*Problem requirements:*
According to the text about a silent prayer at a yoga retreat, in which country did the retreat take place?

** Document segment follows **

(photo credit: A Shinto shrine in these very Buddhist hills, Yoshimine-dera by Rosewoman on flickr.com. https://creativecommons.org/licenses/by-sa/2.0/legalcode.)
We finished making our way through the buffet line and found a table with some of the other people who were on the same yoga retreat with us in Costa Rica.
I sat across from one of our instructors. We put our plates down on the table and began to eat. Except the woman across from me didn’t start right away. She looked at her plate then closed her eyes for a few seconds then opened them and began to eat. When I asked what she’d done, she explained that before she ate, she said a silent prayer in thanks for the bounty set before her.
I’ve been to many dinners where a prayer has been said. My mother-in-law, before meals, often has us hold hands and bow our heads as she says a prayer thanking God for our food. Still, watching this woman silently pray had a huge impact on me. After this meal, I sneakily watched for her at every meal so I could see her giving thanks in her own private way.

** End of Document segment **
** Extracted information follows **

O 11.695 0.874 8.784
O 9.067 5.368 8.81
O 3.884 10.753 8.875
O 9.703 2.679 8.951
Si 7.654 6.183 8.968
Si 7.948 10.878 9
Si 3.326 0.06 9.347
Si 10.2 1.178 9.301
Si 4.285 9.267 9.312
O 8.806 9.659 9.647
O 2.968 8.441 9.835
O 6.863 11.426 10.101
O 5.329 9.28 10.562
O 2.308 11.819 10.685
Si 3.014 4.296 9.329
O 3.01 5.891 9.461
O 4.471 1.164 9.66
Si 5.366 2.515 9.67
O 4.383 3.747 9.988
O 1.804 3.593 10.151
O 7.322 6.419 10.536
Si 2.851 7.021 10.573
O 6.527 2.622 10.812
O 10.354 1.097 10.902
Si 9.198 9.471 11.214
O 1.406 6.79 11.28
O 10.687 9.992 11.493
O 11.731 3.281 11.558
O 4.134 7.03 11.578
Si 1.301 3.312 11.667
O 9.001 7.959 11.714
Si 7.109 11.491 11.705
O 9.041 3.183 11.772
Si 10.451 2.369 11.909
Si 4.961 8.403 11.912
O 7.969 0.862 12.036
Si 7.609 2.435 12.011
Si 7.655 7.082 11.967
Si 2.013 0.282 12.142
O 8.185 10.365 12.102
O 1.951 1.915 12.209
O 0.336 11.785 12.38
O 6.408 7.999 12.489
O 1.702 4.574 12.639
Si 1.182 6.121 12.746
O 5.868 11.323 12.727
O 3.966 9.261 12.846
Si 11.434 10.565 12.804
O 7.94 6.049 13.169
O 2.764 11.626 13.272
O 10.716 1.824 13.4
O 11.721 6.132 13.356
O 0.237 9.31 13.357
O 7.138 2.758 13.525
O 1.97 7.17 13.718
O 10.367 11.212 13.87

** End of Extracted information **

*Answer space:*
Costa Rica